When I discovered the nice bot @everytract by @fitnr (and a little later the @GVAcartografic’s #Secciócensal tweets) I decided to try and do a Twitter bot myself in order to see what is possible and how difficult it is.

I thought that combining maps and some Italian data would be a good recipe for having fun and so I did set out to use some GIS data from the Italian National Institute of Statistics (ISTAT)(@istat_en) in order to publish a map for every Italian comune (the basic administrative division in Italy).

The Data

The relevant GIS data in the form of Shapefiles can be found on ISTAT’s web site, https://www.istat.it/it/archivio/124086. I took the most detailed polygons as for 2016 with WSG84 datum.

I combined the info from ISTAT in an sf dataframe which looks like the following:

> coms %>% as_tibble()
# A tibble: 7,998 x 6
   PRO_COM COMUNE          bb         REGIONE  DEN_CMPRO geometry                               
     <dbl> <fct>           <list>     <fct>    <fct>     <S3: sfc_MULTIPOLYGON>                 
 1    1001 Agliè           <S3: bbox> Piemonte Torino    "list(list(c(7.7826615064871, 7.783045…
 2    1002 Airasca         <S3: bbox> Piemonte Torino    "list(list(c(7.48794557658868, 7.48797…
 3    1003 Ala di Stura    <S3: bbox> Piemonte Torino    "list(list(c(7.27324227448866, 7.27359…
 4    1004 Albiano d'Ivrea <S3: bbox> Piemonte Torino    "list(list(c(7.92507300912979, 7.92533…
 5    1005 Alice Superiore <S3: bbox> Piemonte Torino    "list(list(c(7.79782897832822, 7.79843…
 6    1006 Almese          <S3: bbox> Piemonte Torino    "list(list(c(7.4348997124695, 7.435239…

PRO_COM is the unique numerical code identifying each Italian comune, COMUNE is the name of the comune, DEN_CMPRO is the name of the relevant super-entity the comune belongs to (either Metropolitan City or a Province), REGIONE is the name of the region and geometry is the simple feature describing the boundary of the comune. bb is the axis aligned bounding box of the comune’s polygon and is used to to extract the right portion (at the right zoom) of the satellite map.

All data preparation is documented in prepare-data.R file in the Italian Comuni Twitter bot repository.

R packages to the Rescue

I found a lot of examples for developing Twitter bots in Python but I wanted to write it in R which we are starting to use more and more at work.

Of course we all stand on the shoulder of Giants, and there is always somebody who has already done bits and pieces of what you need: rtweet does all you need as a client for accessing Twitter API, while the usual suspects ggplot2, sf and ggmap cover the maps aspects.

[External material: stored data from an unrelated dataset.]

Crystal  System  Theory  Remark  Result
SiCl₄ on the bare copper (100) surface  adsorbed as the whole molecule, 0.99 per square nanometre  vdW-DF2  the same calculation in r2SCAN+rVV10 missed its lab check; at best metastable, as a reacted form is lower in r2SCAN+rVV10  adsorption energy E_ads (negative = exothermic) -0.38 eV
O₃ adsorbed on the MeCp-precovered Ir(111) surface (1.9 MeCp/nm²)  slab cell with a surface area of 1.61 nm²  optB88-vdW//rev-vdW-DF2  the same calculation in rev-vdW-DF2 missed its lab check on clean surfaces; includes a transfer of charge that depends on the cell, and is probably overstated; an adsorbed state may be short-lived; only a state on top of the layer, and a chemisorbed one may have been missed; it may split as it lands  E_ads (negative if bound) -1.05 eV
adsorbed S on the H-saturated Si(111) surface, one H per surface Si atom  at an adsorbate coverage of 0.87 per square nanometre  ωB97M-V//r²SCAN+rVV10  not checked against measurements; at best metastable, as a reacted form is lower in r2SCAN+rVV10; a bond of the surface opens  adsorption energy E_ads (negative = exothermic) -3.03 eV
CH3F adsorbed on bare Mo(110)  coverage 0.89 per nm², intact  vdW-DF2  the same calculation in r2SCAN+rVV10 missed its lab check  adsorption energy E_ads (negative = exothermic) -0.31 eV
SiH2(NHtBu)2 adsorbed on α-cristobalite SiO2(101) with 4.9 Si-CH3 per nm²  adsorbed as the whole molecule, 0.61 per square nanometre  HSE06-D3//r²SCAN+rVV10  not checked against measurements  adsorption energy E_ads (negative = exothermic) -0.61 eV
SiCl₄ adsorbed on the clean AlN(101̄0) surface  adsorbed as the whole molecule, 1.08 per square nanometre  HSE06-D3//r²SCAN+rVV10  not checked against measurements; at best metastable, as a reacted form is lower in r2SCAN+rVV10  adsorption energy E_ads (negative = exothermic) -0.98 eV
Cl₂(ads) on surface-fluorinated monoclinic-phase HfO₂(1̄11) with 18.3 F per 100 Å²  adsorbed as the whole molecule, 0.76 per square nanometre  HSE06-D3//r²SCAN+rVV10  not checked against measurements; the surface is metastable, as it has a lower form  adsorption energy E_ads (negative = exothermic) -0.37 eV
MeSH adsorbed on bare TiN(100)  adsorbed as the whole molecule, 0.86 per square nanometre  rev-vdW-DF2  the same calculation in r2SCAN+rVV10 missed its lab check  adsorption energy E_ads (negative = exothermic) -0.72 eV
SF6 adsorbed on fluorinated rutile TiO2(110), with 5.2 terminal F and 5.2 bridging F per nm²  coverage 0.87 per nm², intact  RPBE-D3//r²SCAN+rVV10  not checked against measurements; depends on the slab's thickness; the surface is metastable, as it has a lower form  adsorption energy E_ads (negative = exothermic) -0.19 eV
Ru(tmm)(CO)3 adsorbed on Ru(0001) precovered with 7.5 NH per nm²  1.59 nm² cell, tmm: trimethylenemethane  rev-vdW-DF2  this method missed its lab check on clean surfaces  E_ads (negative if bound) -2.65 eV
AlMe2Cl adsorbed on GaN(0001), with three F for every four top Ga atoms  coverage 0.95 per nm², intact  HSE06-D3//r²SCAN+rVV10  not checked against measurements; the slab has an unscreened polarization field; counts from the monomer, though the vapour can be largely dimers; at best metastable, as a reacted form is lower in r2SCAN+rVV10; a bond of the surface opens  adsorption energy E_ads (negative = exothermic) -3.45 eV
SiF₄ adsorbed on freestanding graphene  adsorbed as the whole molecule, 0.77 per square nanometre  RPBE-D3//r²SCAN+rVV10  not checked against measurements  adsorption energy E_ads (negative = exothermic) -0.20 eV
N₂O adsorbed on a freestanding MoS₂ monolayer with one S vacancy per 16 top-layer S sites  adsorbed as the whole molecule, 0.72 per square nanometre  RPBE-D3//r²SCAN+rVV10  not checked against measurements; at best metastable, as a reacted form is lower in r2SCAN+rVV10  adsorption energy E_ads (negative = exothermic) -1.51 eV
H₂O adspecies on the Si termination of tetragonal MoSi₂(112)  -  rev-vdW-DF2  this method missed its lab check  E_ads (negative if bound) -0.44 eV
C₂H₂ on the (111) surface of nickel  -  optB88-vdW//rev-vdW-DF2  the same calculation in rev-vdW-DF2 missed its lab check  E_ads (negative if bound) -2.65 eV; formation energy ΔE_f with respect to gaseous CH₄ and H₂ 1.78 eV
Mo(CO)₆ adsorbate on an a-Si₂N₂O slab (areal densities in nm⁻²: NH₂ = 1.7, OH = 3.4, NH = 3.4)  adsorbed as the whole molecule, 0.85 per square nanometre  ωB97M-V//r²SCAN+rVV10  not checked against measurements; one small patch, and a learned potential made the glass; the surface is metastable, as it has a lower form  adsorption energy E_ads (negative = exothermic) -0.68 eV
adsorbed atomic Cl on Co/Si-terminated, (100)-oriented CoSi predosed with Si to a coverage of 15.4 × 10¹⁴ adatoms/cm²  slab cell with a surface area of 1.17 nm²  r²SCAN+rVV10//rev-vdW-DF2  the same calculation in rev-vdW-DF2 missed its lab check on clean surfaces; the surface itself rearranges; the layer rearranges into a higher form than its reference, and a lower one may exist; the slab's lower magnetic state isn't used  E_ads (negative if bound) -3.70 eV; adsorption energy penalty vs. the clean surface (positive = weaker binding) -0.16 eV
EtCOOH adsorbed on hydroxylated α-Al2O3(0001), with 15.3 bridging OH per nm²  adsorbed as the whole molecule, 0.73 per square nanometre  rev-vdW-DF2//r²SCAN+rVV10  not checked against measurements  adsorption energy E_ads (negative = exothermic) -0.97 eV
Al(CH₃CH(CH₂)CH₃)2Cl(ads) on Al₃Ti(110) (Al termination)  -  RPBE//rev-vdW-DF2  the same calculation in rev-vdW-DF2 missed its lab check; some starts fell apart, so it may be short-lived  E_ads (negative if bound) 0.02 eV; formation energy referenced to solid Al and gas-phase CH₄, HCl and H₂ 5.27 eV
NO/C54-TiSi₂(001) adsorption system with a bare substrate  adsorbed as the whole molecule, 0.64 per square nanometre  r²SCAN+rVV10  not checked against measurements; the thin slab distorts; the surface is metastable, as it has a lower form; at best metastable, as a reacted form is lower in r2SCAN+rVV10  adsorption energy E_ads (negative = exothermic) -3.78 eV
CO on the (111) surface of rhodium precovered with 4.0 CHC species per nm²  slab cell with a surface area of 1.01 nm²  rev-vdW-DF2  this method missed its lab check on clean surfaces; the surface itself rearranges  E_ads (negative if bound) -2.26 eV; adsorption energy penalty vs. the clean surface (positive = weaker binding) -0.16 eV
GaEt3 adsorbed on bare cubic TaN(100), distorted  adsorbed as the whole molecule, 0.65 per square nanometre  rev-vdW-DF2  the same calculation in r2SCAN+rVV10 missed its lab check; the thin slab distorts; the surface is metastable, as it has a lower form  adsorption energy E_ads (negative = exothermic) -1.46 eV
HMe-amd adsorbed on Ni/Si-terminated NiSi(111)  HMe-amd: N,N'-dimethylacetamidine  r²SCAN+rVV10//rev-vdW-DF2  the same calculation in rev-vdW-DF2 missed its lab check  E_ads (negative if bound) -2.82 eV; energy of formation from CH₄(g), NH₃(g) and H₂(g) 2.33 eV
HF on fluorinated rutile GeO₂(110) (5.6 terminal F and 5.6 bridging F per nm²)  adsorbed as the whole molecule, 0.93 per square nanometre  rev-vdW-DF2//r²SCAN+rVV10  not checked against measurements; depends on the slab's thickness  adsorption energy E_ads (negative = exothermic) -0.26 eV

The setup for Twitter was smooth and I only executed the steps as described in rtweet package, so no need to repeat them here.

Maps

First attempt

The first map I produced was a simple ggmap/ggplot map:

This is produced by code similar to this:

library(tidyverse)
library(sf)
library(ggmap)
library(rgdal)

# get the data as per Italian Comuni Twitter Bot repo
# https://github.com/espinielli/italian-comuni-bot/
coms <- readRDS("data/coms.rds")

# just get the first one
com <- coms %>%
  dplyr::filter(row_number() == 1) %>%
  dplyr::slice(1)

com.sp <- as(com, "Spatial")

# extract its bounding box
bb <- com$bb[[1]]

# centroid
centroid <- com %>%
  st_transform(23032) %>%
  st_centroid() %>%
  st_transform(4326) %>%
  st_coordinates() %>%
  as_data_frame() %>%
  `names<-`(c("lon", "lat"))

# get Google Map (note: hardcoded zoom level)
m <- get_map(location = centroid, zoom = 12, maptype = "satellite")

terrain <- ggmap(m)
com.sp.df <- com.sp %>% fortify

#----------------------------------------------------------------
# inspired by
# https://ryanpeek.github.io/2017-11-21-mapping-with-sf-part-3/
#----------------------------------------------------------------
pg <- terrain +
  geom_polygon(
    data = com.sp.df,
    aes(x = long, y = lat),
    fill=NA,
    color="yellow",
    lwd = 0.4, alpha=0.5) +
  labs(x = "Longitude (WGS84)",
       y = "Latitude",
       caption = "Sources: ISTAT (comuni), Google Maps (satellite)") +
  ggtitle(
    label = str_glue("{comune} ({id})",
                     comune = com$COMUNE,
                     id = str_pad(com$PRO_COM, 6, pad = "0")),
    subtitle = str_c(com$DEN_CMPRO, com$REGIONE, sep = ", "))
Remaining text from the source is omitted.